My phone went off what felt like too early but I picked it up anyway.
I was in bed, my blanket lovingly tangled around my arms, blinking away sleep even though my eyes were ready to close again. As I slid the alarm off, notifications filled my screen. A few texts received while I’d been sleeping was nothing new, but the name that lit up the screen hadn’t been present in months.
I sat up, heart beating faster than usual and rubbing my eyes frantically in hopes of waking up enough to recall what could have prompted him to get in touch.
“I read a little something on the Internet today…” was how the message began.
Ah.
He’d read something I’d written the day before. I hadn’t expected him to find it, let alone tell me he did, but I was glad my portrayal of the situation was as truthful as I could remember since I was telling the story years after it’d happened. Unless you’d heard it from me directly, there was no real way for anyone to know the person I was referencing… unless you were the one it was about.
And he praised me for it. He was glad I still walked along the river he’d introduced me to so long ago.

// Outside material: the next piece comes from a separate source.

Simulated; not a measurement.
{"formula": "Cs2(SeH)I", "space_group": "P2_1/m", "property": "Bader charges", "method": {"name": "r²SCAN+rVV10, with Bader's analysis of the density", "program": "our DFT code", "known_error": "In our tests on over 100 crystals, our DFT code's and VASP's mean charges of an element differed by 0.01 e in the median, and by about 0.3 e at most, in perchlorates, where our DFT code's match a calculation with all the electrons."}, "notes": ["A Bader charge is not an oxidation state: in a salt it's usually smaller, and in an alloy it also counts how the atoms share the space.", "Our own script averages the atoms' charges, and gives any maximum of the density on a bond between two like atoms of a non-metal or metalloid to those atoms.", "The values leave out spin–orbit coupling.", "The remaining notes are on the crystal's structure and ground state.", "The gap in r²SCAN+rVV10 is typically 20 to 30% too narrow, by our tests."], "caution": "The crystal's structure or ground state is in some doubt; see the notes after the results.", "values": {"mean_charges_e": {"Cs": 0.8, "H": -0.15, "Se": -0.68, "I": -0.78}, "mean_basin_volumes_Å3": {"Cs": 38.4, "H": 7.5, "Se": 41.7, "I": 51.6}}, "structure": {"cell": {"a": 7.754, "b": 6.461, "c": 8.466, "beta": 123.15}, "sites": [["Cs", "2e", 0.2484, 0.25, 0.3609], ["Cs", "2e", 0.2505, 0.25, 0.8847], ["H", "2e", 0.7455, 0.25, 0.7125], ["Se", "2e", 0.7406, 0.25, 0.8843], ["I", "2e", 0.7594, 0.25, 0.3762]], "relaxed_in": "r²SCAN+rVV10", "starting_structure": "a calculated one from the Alexandria database"}, "ground_state": {"method": "r²SCAN+rVV10", "program": "our DFT code", "energy_above_hull_meV_per_atom": 10, "magnetic_order": "none"}, "notes_on_the_results": {"notes": ["The remaining notes are on the crystal's structure and ground state.", "The crystal's relaxation moved far from the starting structure."]}, "run_times": {"this_property": ["Our DFT code, r²SCAN+rVV10 single point with Bader charges (10 atoms, 96 k-points): 20 s on 4 vCPUs (AMD EPYC)."]}}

I was glad he’d said hello.
– – –
The art of Taylor Swifting.
That’s what her blog said. It wasn’t the last point on the list, but it was the line that made me sign up for the course: a writing intensive with my we’d-probs-be-besties-in-real-life blog/insta friend, Hannah Brencher. When the day came, a cold & rainy Saturday in November, I sat on the floor of my living room, laptop open on the table my dad built for me, my new red & gold notebook – a gift from two friends who encourage my craft more than most – next to it.
When she got to Point 13 of the class, I knew it was the point I had come for.
Writing about someone who is real.
Someone with a name and an address in your heart. Sometimes that someone has eyes that ask questions and hands that give answers and feet that point in your direction no matter where you are in the room.
Sometimes that someone has lips that say no and shoulders you can no longer cry on and songs that still only remind you of them even years later.
“Some people are only going to be life lessons,” hb said.
“But people deserve to get second chances.”
– – –
I tell stories. Moments that deserve to stay get photographed with my camera & I do my best to convey their importance with my words. I meet a lot of new people doing this, some staying in my life longer than others, but the result is the same; a lot of life lessons are learned.
When we let our guard down, when we open up with where we’re really at, when we use our words to comfort or crush others in those moments of wrestling with life; a lot of lessons are learned.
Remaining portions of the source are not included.